Categories:
Mar 2, 2020

NY Court Disapproves of Board’s “Virtual Banking” of Benefits Where Claimant Returns to Work at Preinjury Wages

Where a law judge found that an injured New York worker was entitled to a PPD classification based on impairments to her cervical and lumbar spine, entitling her to nonschedule benefits not to exceed 275 weeks, but she had returned to work at her preinjury wages and, therefore, was not entitled to a nonschedule award under N.Y. Workers’ Comp. Law § 15(3), it was error for the Board to find that she was not entitled to a schedule loss of use (SLU) award for injuries to her right ankle, right hand, and right ring finger that were sustained in the same accident [Matter of Arias v. City of N.Y., 2020 N.Y. App. Div. LEXIS 1440 (3d Dept. Feb. 27, 2020)]. The New York appellate court disapproved of the Board’s practice of “virtual banking” of benefits in such instances, stressing the worker was entitled to the SLU award irrespective of her wages.

Background

In 2016, a school crossing guard sustained work-related injuries when she slipped and fell on ice. Her ensuing claim for workers’ compensation benefits was established for right carpal tunnel syndrome and injuries to her right ankle, right hand, right ring finger, neck and back. In November 2018, a WCLJ determined that claimant, who was working without reduced earnings, was entitled to a PPD classification based on impairments to her cervical and lumbar spine and concluded that she had a 40 percent loss of wage-earning capacity, entitling her to nonschedule benefits not to exceed 275 weeks.

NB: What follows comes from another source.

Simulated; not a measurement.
{"formula": "BaSrMgS3", "space_group": "Pnma", "property": "relaxed structure and formation energy", "method": {"name": "r²SCAN+rVV10", "program": "dft"}, "notes": ["A learned potential took the relaxation's first steps, and DFT finished it. No distortion of lower symmetry was looked for, except any that an order of spins or orbitals brings, so the crystal may be unstable against one.", "The hull is built from a list of measured and predicted phases of these elements, in the same method. Most of those were relaxed by a learned potential and then loosely by DFT, which in a few left the potential's cell as it was.", "A label such as S1 counts that element's sites, in the structure's order.", "Our list of phases has no other structure of this formula, so none was compared.", "The gap in r²SCAN+rVV10 is typically 20 to 30% too narrow, by our tests."], "structure": {"cell": {"a": 8.748, "b": 4.291, "c": 16.432}, "sites": [["Ba", "4c", 0.0827, 0.25, 0.2098], ["Sr", "4c", 0.2334, 0.25, 0.9541], ["Mg", "4c", 0.1175, 0.25, 0.6259], ["S", "4c", 0.0128, 0.25, 0.4049], ["S", "4c", 0.179, 0.25, 0.7725], ["S", "4c", 0.3689, 0.25, 0.5639]], "relaxed_in": "r²SCAN+rVV10", "before_relaxation": {"source": "a calculated one from the Open Quantum Materials Database", "space_group": "Pnma", "cell": {"a": 8.881, "b": 4.312, "c": 16.5}, "sites": [["Ba", "4c", 0.0801, 0.25, 0.2097], ["Sr", "4c", 0.2385, 0.25, 0.9552], ["Mg", "4c", 0.1207, 0.25, 0.6269], ["S", "4c", 0.0094, 0.25, 0.4045], ["S", "4c", 0.1812, 0.25, 0.7733], ["S", "4c", 0.3671, 0.25, 0.5631]]}}, "values": {"formation_energy_eV_per_atom": -2.17, "energy_above_hull_meV_per_atom": 43, "cohesive_energy_eV_per_atom": 4.71, "band_gap_eV": 2.71, "gap_is_direct": true, "least_direct_gap_eV": 2.71, "density_g_per_cm3": 3.72, "volume_Å3_per_atom": 25.7, "magnetic_order": "none", "dimensions_of_bonding": 3, "is_polar": false, "nearest_neighbours_Å": {"Mg–S": 2.42, "Sr–S": 2.94, "Ba–S": 3.15}, "neighbours": {"Ba": "7 S at 3.15 to 3.26 Å", "Sr": "7 S at 2.94 to 3.37 Å", "Mg": "4 S (1 at 2.42, 1 at 2.47 and 2 at 2.48 Å) [MgS₄ tetrahedron, angles 102 to 120°]", "S1": "2 Mg at 2.48 Å (120° apart), 3 Sr (2 at 3.19 and 1 at 3.37 Å) and 1 Ba at 3.26 Å", "S2": "1 Mg at 2.47 Å, 1 Sr at 3.02 Å and 4 Ba (2 at 3.15 and 2 at 3.16 Å)", "S3": "1 Mg at 2.42 Å, 3 Sr (2 at 2.94 and 1 at 3.20 Å) and 2 Ba at 3.24 Å"}, "shortest_distances_of_other_pairs_Å": {"Sr–Mg": 3.61, "Ba–Mg": 3.66}, "lowest_mixture_of_other_formulas": [{"formula": "BaS", "space_group": "Fm-3m", "share_of_atoms": 0.333, "formation_energy_eV_per_atom": -2.448, "structure_is_from": "the Materials Project"}, {"formula": "MgS", "space_group": "Fm-3m", "share_of_atoms": 0.333, "formation_energy_eV_per_atom": -1.699, "structure_is_from": "the Materials Project"}, {"formula": "SrS", "space_group": "Fm-3m", "share_of_atoms": 0.333, "formation_energy_eV_per_atom": -2.489, "structure_is_from": "the Materials Project"}], "energy_above_that_mixture_meV_per_atom": 43}, "notes_on_the_results": {"notes": ["Through its 7 S, Ba shares faces with 2 Ba, edges with 2 Ba, 5 Sr and 4 Mg, and corners with 4 Ba and 3 Sr. Through its 7 S, Sr shares edges with 5 Ba, 6 Sr and 3 Mg, and corners with 3 Ba and 4 Mg. Through its 4 S, Mg shares edges with 4 Ba and 3 Sr, and corners with 4 Sr and 2 Mg (Mg–S–Mg 120°).", "The formation energy is relative to bcc Ba, fcc Sr (ferromagnetic in r²SCAN+rVV10, unlike the real metal; the moments lower that metal by about 8 meV per Sr atom), hcp Mg and orthorhombic S₈.", "No moments survive from a start with parallel spins.", "The band gap is direct, at Γ."], "on_the_method": {"known_error": "On compounds with a large volume per atom in our tests, it missed measured formation enthalpies by 0.06 eV per atom and volumes by 1.7% on average. Its competing phases and elements may have used any of our builds. Put on one zero, their energies agreed within 0.13 meV per atom in nine of ten, but about one magnetic run in fifty ended in another state."}}, "run_times": {"relaxation_and_ground_state": ["The learned potential PET-MAD, first guess at the structure, which DFT may not use (24 atoms): 11 s on 4 vCPUs (AMD EPYC).", "r²SCAN+rVV10 single point (24 atoms, 16 k-points, spin-polarised): 29 s on 4 vCPUs (AMD EPYC).", "r²SCAN+rVV10 single point (24 atoms, 72 k-points): 13 s on 16 vCPUs (AMD EPYC).", "r²SCAN+rVV10 relaxation (24 atoms, 16 k-points, 5 steps): 13 s on 16 vCPUs (AMD EPYC).", "r²SCAN+rVV10 single point with band energies (24 atoms, 16 k-points, bands at 42 k-points): 17 s on 16 vCPUs (AMD EPYC).", "r²SCAN+rVV10 single point with band energies (24 atoms, 16 k-points, bands at 4 k-points): 15 s on 4 vCPUs (AMD EPYC).", "Together these used 15 vCPU-minutes."]}}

Claimant sought Board review, arguing in relevant part that because she had returned to work at preinjury wages and, thus, was not presently entitled to a nonschedule award based upon any actual loss of wages (see N.Y. Workers’ Comp. Law § 15(3)(w), she was entitled to a SLU award pursuant to the decision in Matter of Taher v. Yiota Taxi, Inc., 162 AD3d 1288, 78 N.Y.S.3d 500 (2018), lv dismissed, 32 NY3d 1197 (2019). The Board disagreed, finding that because claimant’s injuries were subject to a nonschedule classification, they were not also amenable to an SLU award. The claimant appealed.

Matter of Statutory Interpretation

The appellate court acknowledged that the Board had broad latitude as a finder of fact, but stressed that the issue here was one of statutory interpretation — namely, whether N.Y. Workers’ Comp. Law § 15(3) permitted a simultaneous SLU award and nonschedule classification for impairments that arose out of the same work-related accident where the claimant has returned to work at preinjury wages.

SLU Awards Not Based on Loss of Actual Earnings

The court stressed that the Board’s position was untenable, in that it would require injured claimants who had returned to work at preinjury wages — and yet, who are perhaps more extensively injured than similarly-situated claimants who had sustained only a permanent impairment to a scheduled member — to wait an unspecified period of time to receive any PPD award until, and only if, they experienced actual loss of wages and, thus, became eligible for a nonschedule award. The court indicated the difficulty with that position by the Board was that it was already well established that an SLU award was designed to compensate a claimant for the loss of earning power or capacity presumed to result as a matter of law.

Statute Does Not Provide for “Virtual Banking” of Benefits

The court continued:

The Board presents this indefinite, and potentially permanent, delay as a “virtual banking” of benefits. It is in fact an attempt to control how prudently a claimant uses or rations his or her lump-sum SLU award — and, thus, a policy choice with no basis in the Workers’ Compensation Law. It bears some emphasis that, when a claimant who has sustained a permanent impairment to a member has returned to work at preinjury wages, it is mere speculation that an award will ever be made for nonschedule injuries arising from the same accident.

The court continued that while the Board may be appropriately concerned about the possibility of double payment or recovery if, and when, a claimant experienced actual lost wages, that circumstance was provided for within Matter of Taher v Yiota Taxi, Inc. (see 162 AD3d at 1290 n 2). Moreover, the withholding of an SLU award in favor of the “virtual banking” of nonschedule cap weeks added unnecessary complexity in the event that a claimant suffered a death that was unrelated to the established sites of injury.

The court concluded that if the Legislature wished to amend the Workers’ Compensation Law to permit the virtual banking of benefits in the manner that the Board desired, it was of course free to do so. Until then, however, the court would abide by its prior holding in Matter of Taher.